Divine services are a must
While in Nepal, Michaela Jost regularly goes to church in Kathmandu. “When in Nepal I attend the services in one of our congregations in Kathmandu. It is always very exciting and beautiful,” she says. “No one in the congregations, except the young people, speak English.” And Michaela only knows a smattering of Nepalese so that communication is a bit of an adventure. A young brother in the congregation shows her in a Bible app what the officiant is talking about in the sermon. “So far, I have not met any other foreigners, but the reason for that may be that I am usually in very small congregations which I can easily reach.” She is in touch with the local Bishop Shrestha, who tells her when services take place.
New Apostolic congregations in the Himalayas
Responsible for the New Apostolic Christians in this part of the world is the District Church Canada. The year 1990 is considered the birth hour of the New Apostolic Church in Nepal. There are of thirteen congregations with a total of nearly one thousand members.
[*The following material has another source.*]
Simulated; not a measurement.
{"material": "amorphous SiO₂/largely crystalline HfO₂ with an oxide layer of 75% Bi and 25% La", "family": "dipole layers between amorphous silica and largely crystalline hafnia", "design": {"dopant": "La", "codopant": "Bi", "share": 75}, "added_cations_1e14_per_cm2": {"Bi": 5.44, "La": 1.81}, "method": "Learned potentials made this structure. NEP89 quenched the two films, and PET-MAD relaxed them, and then, with every mass set to 25 u, melted the middle of the stack at 5000 K, held it at 3200 K for 4.5 ps, cooled it to 1400 K in 9 ps and then to 100 K, and relaxed it. r²SCAN at 500 eV (PAW, Γ point, dipole correction) then relaxed it for up to 12 steps, towards 0.12 eV/Å. Atoms tagged 0 stayed where the potentials put them, and those tagged 2 moved as one body. The undoped stacks' and crystalline oxides' values were calculated beforehand in the DFT code, with the same PAW files. A threshold shift is the vacuum step of a blank, which is the same stack with a layer of HfO₂, less this stack's.", "check_against_measurements": "This method missed its check: for six elements, differences between mean shifts were 0.32 V off, where 0.25 was allowed and predicting no change gives 0.44. That supports a large change's direction, and not its size. The other quantities are unchecked. No measured shift was compared for Bi.", "limits": "There is no silicon channel, gate metal or fixed charge, and the layer was put at the interface by hand. The potentials have no explicit long-range electrostatics. PET-MAD's energies favour large dipoles more than r²SCAN's do, so it probably exaggerates differences between layers. The slab's free faces can set its gap. The melt's height is fixed by an assumed volume for each oxide, which the added thickness mostly repeats.", "note": "This is one small glass. Its step scatters from glass to glass by 0.6 to 1.2 V, depending on the layer, so only the mean of many is a prediction. A state's shares are as the DFT code divides it among the atoms, and another division would give other shares.", "zero_of_the_shifts": "The blank only adds HfO₂ to HfO₂, which should shift nothing, yet its vacuum step lies 0.26 ± 0.05 V from that of the stack with no layer, for an unknown cause. So the zero of these shifts is unsure by about that much, and those from the blank were mostly more negative than the measured ones.", "threshold_shift_of_all_cells_V": {"mean": -0.705, "standard_error": 0.06, "cells": 126, "mean_from_the_stack_with_no_layer": -0.448}, "r2SCAN": {"vacuum_step_hafnia_less_silica_eV": -0.633, "slab_gap_eV": 3.537, "highest_filled_state_shares": {"Si": 0.0, "O": 0.95, "Hf": 0.05, "La": 0.0, "Bi": 0.0}, "lowest_empty_state_shares": {"Si": 0.01, "O": 0.46, "Hf": 0.1, "La": 0.01, "Bi": 0.41}, "threshold_shift_V": -0.91, "largest_force_left_eV_per_angstrom": 0.062, "dopants": {"Bi": {"effective_coordination_number": 3.84, "oxygen_bond_angstrom": 2.197, "share_of_its_oxygens_on_Si": 0.38, "share_of_its_oxygens_on_Hf": 0.62}, "La": {"effective_coordination_number": 5.35, "oxygen_bond_angstrom": 2.436, "share_of_its_oxygens_on_Si": 0.6, "share_of_its_oxygens_on_Hf": 0.4}}, "Si_O_Si_bridges": 42, "oxygens_on_one_Si": 12, "O_O_bonds": 0}, "structure_from_the_learned_potentials": {"cell_angstrom": [10.5, 10.5, 29.0], "elements": "Si O Si Si Si O O O O Si O O Si O O O O O Si O O Si O O Si Si O Si O Si O O O O Si O O Si O Si O O O Si Si O Si Si Si O Si O O O Si O O O O O O O O Si O O O O O Si O O Hf O Hf O O O O O O Hf O O O Hf Hf O Hf O O Hf Hf Hf O O Hf O Hf O O Hf Hf Hf O Hf O O O Hf O O Hf Hf Hf O O O O O O Hf O O Hf O O O O O O O O O O Hf O O Hf Hf O O O O La O O Bi O Bi O O Bi O O La O O Bi O Bi O O Bi", "tags": "00001001110001000001110011011001110110111000011011000011100110111100100022121212221221212222211121112112212222112212212112211122222111111211111111111111111111111111", "positions_angstrom": [[8.664, 9.329, 6.094], [10.185, 8.838, 6.033], [7.684, 6.596, 5.947], [7.259, 2.282, 8.373], [8.864, 8.64, 11.119], [2.057, 10.131, 6.015], [5.978, 1.662, 7.579], [9.078, 4.258, 11.783], [5.299, 7.601, 11.564], [2.773, 2.344, 8.978], [9.453, 3.037, 5.1], [3.985, 9.291, 7.49], [4.941, 5.082, 6.12], [10.299, 0.084, 9.157], [10.035, 4.465, 7.349], [1.264, 8.725, 8.079], [8.048, 9.364, 7.614], [1.68, 3.224, 8.146], [7.469, 8.053, 8.413], [3.473, 1.365, 18.991], [3.668, 7.308, 9.432], [2.121, 2.327, 12.053], [6.226, 5.941, 5.604], [8.746, 0.332, 5.484], [5.211, 4.364, 9.056], [4.21, 6.62, 10.824], [8.416, 2.32, 7.258], [9.272, 0.908, 10.127], [4.142, 3.168, 9.168], [5.539, 1.998, 6.033], [4.389, 0.881, 5.763], [10.05, 2.277, 10.462], [10.284, 8.209, 10.383], [7.816, 1.328, 9.547], [3.386, 0.126, 6.804], [2.365, 1.913, 10.494], [0.342, 4.794, 9.794], [2.026, 5.938, 5.968], [8.581, 8.201, 12.619], [4.996, 9.228, 11.621], [6.71, 3.689, 9.019], [6.88, 1.986, 5.11], [7.811, 8.13, 5.346], [4.512, 8.522, 8.791], [0.859, 4.606, 8.263], [1.941, 9.467, 10.495], [0.886, 0.908, 14.428], [1.22, 8.806, 6.457], [10.386, 3.778, 10.982], [4.99, 5.251, 10.405], [9.922, 4.499, 5.72], [8.8, 5.603, 5.325], [1.813, 5.718, 7.568], [5.887, 7.891, 8.273], [8.285, 3.473, 12.996], [1.151, 3.658, 12.005], [6.035, 10.203, 12.381], [4.932, 5.23, 7.724], [3.539, 5.602, 5.502], [7.935, 1.905, 12.765], [1.236, 1.2, 12.856], [0.9, 5.006, 5.204], [4.804, 9.592, 10.028], [0.711, 9.265, 9.483], [7.793, 8.176, 9.986], [9.161, 3.678, 14.321], [4.967, 3.49, 5.809], [1.839, 7.519, 5.714], [2.668, 6.331, 15.77], [8.409, 1.913, 5.686], [7.998, 6.759, 7.561], [3.024, 1.074, 8.048], [6.385, 5.339, 22.374], [7.497, 3.59, 22.084], [4.864, 0.143, 19.729], [10.218, 0.087, 21.886], [8.031, 4.99, 16.53], [7.827, 1.84, 23.898], [0.902, 2.199, 15.431], [5.018, 1.837, 23.85], [10.217, 3.582, 21.882], [3.721, 0.087, 23.473], [3.015, 3.692, 16.587], [2.249, 0.086, 22.081], [7.498, 0.092, 22.084], [4.442, 7.034, 16.439], [1.133, 1.836, 22.363], [3.71, 8.849, 16.6], [1.135, 8.837, 22.366], [2.577, 8.838, 23.895], [2.576, 1.839, 23.889], [8.973, 3.587, 23.471], [1.135, 5.336, 22.364], [7.37, 1.899, 18.568], [0.937, 0.275, 17.892], [1.015, 1.866, 20.256], [6.386, 8.841, 22.372], [6.229, 1.652, 20.248], [10.149, 7.264, 19.725], [3.765, 1.364, 16.369], [4.969, 0.09, 21.89], [4.894, 7.308, 19.789], [9.489, 3.517, 16.256], [8.972, 0.089, 23.473], [7.829, 5.338, 23.9], [4.97, 3.104, 16.16], [10.271, 1.838, 23.842], [5.019, 5.338, 23.848], [2.247, 7.087, 22.082], [6.383, 1.84, 22.373], [9.061, 1.506, 19.628], [3.79, 6.363, 18.355], [3.721, 7.086, 23.474], [3.719, 3.587, 23.473], [0.049, 0.11, 19.756], [10.216, 7.086, 21.882], [5.019, 8.836, 23.845], [6.085, 7.187, 17.876], [2.576, 5.337, 23.894], [6.045, 3.354, 17.801], [8.367, 3.862, 19.044], [8.975, 7.087, 23.474], [7.829, 8.843, 23.899], [8.405, 1.962, 16.819], [10.164, 3.358, 19.796], [8.314, 8.92, 16.34], [4.968, 7.087, 21.889], [10.271, 5.335, 23.839], [4.968, 3.587, 21.89], [2.248, 3.589, 22.077], [10.271, 8.832, 23.842], [6.396, 0.057, 18.16], [0.862, 8.823, 20.31], [0.626, 7.29, 17.976], [6.131, 5.568, 20.153], [7.455, 8.753, 18.151], [0.469, 5.336, 20.048], [7.497, 7.09, 22.089], [2.188, 1.837, 17.598], [7.095, 5.281, 18.436], [0.433, 5.021, 16.005], [6.373, 8.764, 20.128], [8.383, 6.808, 18.907], [6.806, 4.2, 13.106], [7.889, 10.091, 13.911], [9.264, 9.216, 18.921], [3.65, 9.368, 12.569], [5.649, 2.258, 12.538], [5.296, 5.056, 15.601], [4.077, 10.196, 15.091], [3.815, 8.948, 19.776], [10.012, 0.063, 14.565], [2.016, 4.543, 14.768], [0.532, 3.204, 17.968], [5.784, 7.65, 15.046], [0.15, 9.048, 16.529], [1.929, 10.239, 14.963], [8.952, 10.301, 11.292], [7.059, 5.953, 14.689], [5.707, 2.028, 14.623], [1.861, 8.345, 12.249], [2.895, 6.53, 11.77], [3.424, 2.648, 12.926], [1.803, 5.482, 17.86]]}, "structure_after_r2SCAN": {"cell_angstrom": [10.5, 10.5, 29.0], "elements": "Si O Si Si Si O O O O Si O O Si O O O O O Si O O Si O O Si Si O Si O Si O O O O Si O O Si O Si O O O Si Si O Si Si Si O Si O O O Si O O O O O O O O Si O O O O O Si O O Hf O Hf O O O O O O Hf O O O Hf Hf O Hf O O Hf Hf Hf O O Hf O Hf O O Hf Hf Hf O Hf O O O Hf O O Hf Hf Hf O O O O O O Hf O O Hf O O O O O O O O O O Hf O O Hf Hf O O O O La O O Bi O Bi O O Bi O O La O O Bi O Bi O O Bi", "tags": "00001001110001000001110011011001110110111000011011000011100110111100100022121212221221212222211121112112212222112212212112211122222111111211111111111111111111111111", "positions_angstrom": [[8.664, 9.329, 6.094], [10.185, 8.838, 6.033], [7.684, 6.596, 5.947], [7.259, 2.282, 8.373], [8.89, 8.64, 11.104], [2.057, 10.131, 6.015], [5.978, 1.662, 7.579], [9.116, 4.328, 11.662], [5.326, 7.608, 11.519], [2.794, 2.358, 8.947], [9.453, 3.037, 5.1], [3.985, 9.291, 7.49], [4.941, 5.082, 6.12], [10.305, 0.09, 9.136], [10.035, 4.465, 7.349], [1.264, 8.725, 8.079], [8.048, 9.364, 7.614], [1.68, 3.224, 8.146], [7.469, 8.053, 8.413], [3.637, 1.525, 18.708], [3.662, 7.314, 9.436], [2.176, 2.341, 11.981], [6.226, 5.941, 5.604], [8.746, 0.332, 5.484], [5.223, 4.371, 9.053], [4.216, 6.622, 10.821], [8.416, 2.32, 7.258], [9.289, 0.92, 10.117], [4.165, 3.171, 9.134], [5.539, 1.998, 6.033], [4.389, 0.881, 5.763], [10.081, 2.296, 10.401], [10.311, 8.21, 10.377], [7.823, 1.328, 9.54], [3.386, 0.126, 6.804], [2.399, 1.91, 10.441], [0.388, 4.837, 9.781], [2.026, 5.938, 5.968], [8.622, 8.19, 12.603], [5.037, 9.236, 11.574], [6.721, 3.694, 9.012], [6.88, 1.986, 5.11], [7.811, 8.13, 5.346], [4.512, 8.522, 8.791], [0.859, 4.606, 8.263], [1.958, 9.489, 10.479], [0.953, 0.958, 14.276], [1.22, 8.806, 6.457], [10.43, 3.789, 10.932], [4.987, 5.25, 10.4], [9.922, 4.499, 5.72], [8.8, 5.603, 5.325], [1.813, 5.718, 7.568], [5.887, 7.891, 8.273], [8.315, 3.497, 12.834], [1.198, 3.67, 11.949], [6.086, 10.22, 12.285], [4.932, 5.23, 7.724], [3.539, 5.602, 5.502], [7.984, 1.938, 12.546], [1.274, 1.191, 12.697], [0.9, 5.006, 5.204], [4.812, 9.609, 9.995], [0.718, 9.278, 9.479], [7.815, 8.173, 9.977], [9.201, 3.685, 14.143], [4.967, 3.49, 5.809], [1.839, 7.519, 5.714], [2.822, 6.518, 15.464], [8.409, 1.913, 5.686], [7.998, 6.759, 7.561], [3.024, 1.074, 8.048], [6.537, 5.496, 22.069], [7.648, 3.746, 21.778], [5.015, 0.299, 19.428], [10.37, 0.243, 21.581], [8.172, 5.207, 16.208], [7.979, 1.997, 23.592], [1.03, 2.27, 15.23], [5.17, 1.993, 23.544], [10.369, 3.739, 21.577], [3.872, 0.243, 23.168], [3.163, 3.855, 16.294], [2.4, 0.242, 21.776], [7.65, 0.248, 21.779], [4.631, 7.176, 16.129], [1.285, 1.993, 22.058], [3.953, 8.989, 16.355], [1.287, 8.993, 22.06], [2.728, 8.994, 23.59], [2.728, 1.996, 23.584], [9.125, 3.743, 23.166], [1.287, 5.492, 22.059], [7.521, 2.048, 18.281], [1.09, 0.407, 17.623], [1.173, 2.022, 19.933], [6.538, 8.997, 22.067], [6.376, 1.807, 19.945], [10.306, 7.405, 19.447], [3.866, 1.522, 16.109], [5.121, 0.246, 21.584], [5.046, 7.456, 19.494], [9.616, 3.679, 16.063], [9.124, 0.245, 23.167], [7.981, 5.494, 23.595], [5.101, 3.244, 15.892], [10.422, 1.994, 23.537], [5.171, 5.494, 23.543], [2.399, 7.243, 21.777], [6.534, 1.996, 22.068], [9.197, 1.68, 19.37], [3.963, 6.502, 18.04], [3.873, 7.242, 23.169], [3.87, 3.743, 23.168], [0.179, 0.268, 19.467], [10.368, 7.242, 21.577], [5.171, 8.993, 23.54], [6.24, 7.328, 17.576], [2.728, 5.493, 23.589], [6.204, 3.507, 17.504], [8.576, 4.03, 18.631], [9.127, 7.243, 23.168], [7.981, 8.999, 23.594], [8.583, 2.067, 16.559], [10.312, 3.512, 19.512], [8.394, 9.024, 16.073], [5.12, 7.244, 21.584], [10.423, 5.491, 23.534], [5.12, 3.743, 21.585], [2.4, 3.745, 21.772], [10.423, 8.988, 23.536], [6.55, 0.21, 17.866], [0.998, 8.98, 20.01], [0.796, 7.41, 17.712], [6.296, 5.712, 19.846], [7.59, 8.889, 17.904], [0.625, 5.49, 19.772], [7.649, 7.247, 21.784], [2.297, 1.987, 17.345], [7.245, 5.444, 18.126], [0.577, 5.148, 15.667], [6.533, 8.906, 19.83], [8.537, 6.962, 18.627], [6.831, 4.204, 12.884], [7.904, 10.131, 13.883], [9.429, 9.366, 18.591], [3.691, 9.38, 12.516], [5.734, 2.273, 12.342], [5.422, 5.188, 15.286], [4.176, 10.361, 14.848], [3.98, 9.096, 19.465], [10.079, 0.12, 14.403], [2.203, 4.709, 14.475], [0.671, 3.364, 17.682], [5.99, 7.805, 14.748], [0.246, 9.153, 16.304], [2.013, 10.284, 14.777], [8.981, 10.296, 11.266], [7.207, 6.077, 14.349], [5.866, 2.085, 14.43], [1.884, 8.386, 12.236], [2.922, 6.537, 11.797], [3.483, 2.65, 12.849], [1.992, 5.642, 17.552]]}, "run_times": ["melt and quench of 2 cells with the learned potential PET-MAD, 64 runs (164 atoms): 2,636 to 8,797 s each on 4 vCPUs (AMD EPYC, Intel Xeon).", "r²SCAN relaxation, 127 runs (164 atoms): 116 to 1,249 s each on 16 vCPUs (AMD EPYC, Intel Xeon).", "HSE06 single point, 4 runs (164 atoms): 659 to 1,110 s each on 16 vCPUs (Intel Xeon)."]}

Over the last few years, Nepal has repeatedly needed aid, particularly in 2015, when a 7.2 earthquake struck—followed by innumerable aftershocks—claiming 9,000 lives. At the time, Christy Eckhardt, project co-ordinator for aid projects and charitable giving at the New Apostolic Church Canada, described the difficulties in getting to Sipapokhare. Despite the critical situation at the time, divine services continued to be held in our damaged church in Kathmandu or in the house of a Priest in Sipaghat (Dharkhola), where our church was destroyed.